On 1/24/2012 23:04, Ryan Schmidt wrote:
> On Jan 24, 2012, at 15:18, The Grey Wolf wrote:
>> Hello, I'm not quite sure how to properly phrase the subject as a query
>> term, so if this has been answered, please forgive the redundancy and
>> quietly point me to where this gets addressed.
>> We are using svn at work to hold customer 'vault' data [various bits of
>> information for each customer]. It has been a huge success -- to the
>> point where we have over 1,000 customers using vaults. The checkins are
>> automated, and we have amassed over 100,000 revisions thus far.
>> User directories are created as /Ab/username [where Ab is a 2-character
>> hash via a known (balanced) algorithm to make location of username files
>> more machine-efficient]. So we have about 1,200 of these guys, with some
>> hashes obviously being re-used, no big deal.
>> The problem is that, even on miniscule changes, we are finding the
>> db/rev/<shard>/<revno> files to be disproportionately large; for an
>> addition or change of a file that is about 1k-4k, the rev files are at
>> 100K each. At lower revisions, we noticed that the rev files are 4k but
>> have been increasing in size with each shard that gets added, usually to
>> the tune of 1k/shard. With so many revisions being checked in at a rapid
>> rate, we found ourselves having to take production off line for a couple
>> of minutes while we migrated the repository in question to a larger
>> filesystem due to the threat of the filesystem filling up.
>> The upshot of this is: Why does a minimal delta create such a large
>> delta file? 100k for a small change? What's going on and how can we
>> mitigate this?
> It probably has to do with the size of the directory entries, not the
> changes you're making to the files.
> If you add a file, that's recorded as a change to the directory. When you
> change a file, Subversion stores only the changes you made, not the
> complete new file, and it stores them compressed. However, when you change
> a directory (e.g. by adding or removing a file or directory), Subversion
> records a complete new copy of the directory, and I don't know if it's
> compressed or not. If the directory has hundreds or thousands of items,
> that will take some space.
> I don't remember if modifying a file counts as a change to the directory,
> but adding or deleting a file certainly do.
> Based on this I would assume you could mitigate the problem by having fewer
> items in each directory. Create a deeper directory structure from your
> hash: /A/Ab/username, or even /A/Ab/Abc/username. You should try this out
> in a testing environment. Either create some test data, or dump your
> current repository, and then a) load it into a fresh empty repository
> as-is, and b) transform it into a deeper directory structure using a tool
> like svndumptool, then load that into a second fresh empty repository.
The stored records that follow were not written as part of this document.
A fitted model's guesses (not simulated directly)

compound, space group, system, method, remark, energy of formation for net charge +1 with the electron chemical potential at the VBM [eV]
MgCdTe2, R3m, "Zn on Mg's site, in the growth that favours it most", ML-r2SCAN+rVV10 with HSE06 band edges, further charges may be stable, 0.48
tetragonal YNbO4, "I41/a, No. 88", "F on the O site, in the growth that favours it most", ML-r2SCAN with HSE06 band edges, further charges may be stable, -3.02
Hg3ZnS4, P-43m, "Al on Zn's site, in the growth that favours it most", ML-r2SCAN+rVV10 with HSE06 band edges, further charges may be stable, -1.09
orthorhombic BaCu2Se2, -, "F on the Se site, in the growth that favours it most", ML-r2SCAN with HSE06 band edges, further charges may be stable, 1.38
monoclinic Y3Lu3ThMg2S13, "P2, No. 3", "P on the Th site, in the growth that favours it most", ML-r2SCAN with HSE06 band edges, further charges may be stable, 0.28
orthorhombic La2WO6, "P212121, No. 19", "H interstitial defect, in the growth that favours it most", ML-r2SCAN with HSE06 band edges, further charges may be stable, -2.44
Cu2SiSe3, Cc, "interstitial H, in the growth that favours it most", ML-r2SCAN with HSE06 band edges, further charges may be stable, 1.29
BaAl4O7, Pnma, "La on Ba's site, in the growth that favours it most", ML-r2SCAN with HSE06 band edges, further charges may be stable, -3.82
WMoO6, Amm2, "F on O's site, in the growth that favours it most", ML-r2SCAN with HSE06 band edges, further charges may be stable, -2.34
C5H3CdN5O2, P21/c, "F on O's site, in the growth that favours it most", ML-r2SCAN with HSE06 band edges, further charges may be stable, -0.04
rhombohedral Li8PbO6, "R-3, No. 148", "Se on the O site, in the growth that favours it most", ML-r2SCAN with HSE06 band edges, further charges may be stable, 1.88
Zr3Sn2Se8, C2/m, "Ga on Sn's site, in the growth that favours it most", ML-r2SCAN+rVV10 with HSE06 band edges, further charges may be stable, 0.43
tetragonal SrClF, "P4/nmm, No. 129", "Ba on the Sr site, in the growth that favours it most", ML-r2SCAN with HSE06 band edges, further charges may be stable, -0.96
Sr2GeSe4, Ama2, "interstitial H, in the growth that favours it most", ML-r2SCAN+rVV10 with HSE06 band edges, further charges may be stable, 0.09
ZnSiP2, I-42d, "Mo on P's site, in the growth that favours it most", ML-r2SCAN with HSE06 band edges, further charges may be stable, 2.20
CaSiP2, I-42d, "Ge on P's site, in the growth that favours it most", ML-r2SCAN with HSE06 band edges, further charges may be stable, 0.98
monoclinic BaZnGaF7, "P21/c, No. 14", "Gd on the Ba site, in the growth that favours it most", ML-r2SCAN with HSE06 band edges, further charges may be stable, -4.09
monoclinic FeH3C4PO4, "Cc, No. 9", "Al on the H site, in the growth that favours it most", ML-r2SCAN+rVV10 with HSE06 band edges, further charges may be stable, 2.66
monoclinic LuY3O6, "C2, No. 5", "Mg on the Y site, in the growth that favours it most", ML-r2SCAN with HSE06 band edges, further charges may be stable, 1.78
tetragonal ordered Mg0.75Zn0.25O, "P4/mmm, No. 123", "Dy on the Zn site, in the growth that favours it most", ML-r2SCAN with HSE06 band edges, further charges may be stable, -1.02
orthorhombic Ba4Si3O10, "Fmm2, No. 42", "Pr on the Ba site, in the growth that favours it most", ML-r2SCAN with HSE06 band edges, further charges may be stable, -3.94
monoclinic ordered CdSiAs0.5P1.5, "C2, No. 5", "H interstitial defect, in the growth that favours it most", ML-r2SCAN with HSE06 band edges, further charges may be stable, 0.54
monoclinic TiSnO4, "Cm, No. 8", "Ni on the Sn site, in the growth that favours it most", ML-r2SCAN with HSE06 band edges, further charges may be stable, 1.35
monoclinic GeSb4S7, "P21/m, No. 11", "H interstitial defect, in the growth that favours it most", ML-r2SCAN+rVV10 with HSE06 band edges, further charges may be stable, 0.12
monoclinic ordered CuGaSe0.5S1.5, "C2, No. 5", "Zn on the Cu site, in the growth that favours it most", ML-r2SCAN with HSE06 band edges, further charges may be stable, -0.43
orthorhombic Lu3AlO6, "Cmc21, No. 36", "O interstitial, in the growth that favours it most", ML-r2SCAN with HSE06 band edges, further charges may be stable, 1.89
tetragonal ordered Hf0.75Ti0.25O2, "I-42m, No. 121", "Ni on the Hf site, in the growth that favours it most", ML-r2SCAN with HSE06 band edges, further charges may be stable, 2.00
Zn3BeSe4, P-43m, "F on Se's site, in the growth that favours it most", ML-r2SCAN with HSE06 band edges, further charges may be stable, 0.70
monoclinic PbMo3O10, "P21/c, No. 14", "Mo vacancy, in the growth that favours it most", ML-r2SCAN with HSE06 band edges, further charges may be stable, 4.98
triclinic Zn4SiN4, "P-1, No. 2", "Si vacancy, in the growth that favours it most", ML-r2SCAN with HSE06 band edges, further charges may be stable, 5.01
HgAlAsSe, R3m, "Hg on Al's site, in the growth that favours it most", ML-r2SCAN+rVV10 with HSE06 band edges, further charges may be stable, 1.48
monoclinic WO(P2O7), "C2/m, No. 12", "vanadium on the W site, in the growth that favours it most", ML-r2SCAN+rVV10 with HSE06 band edges, further charges may be stable, 0.82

Then
> see if there is an appreciable size difference.
Interesting, to be sure. Here's some stats.
top level = 2817 entries
second level = 1..22 entries [depending on which one]
Some have a third level, most don't; ranges 1..27 entries.
So are you saying that if I add a file /ab/username/file, it's going to copy
the ENTIRE top level directory in as a delta?
Received on 2012-01-25 09:08:02 CET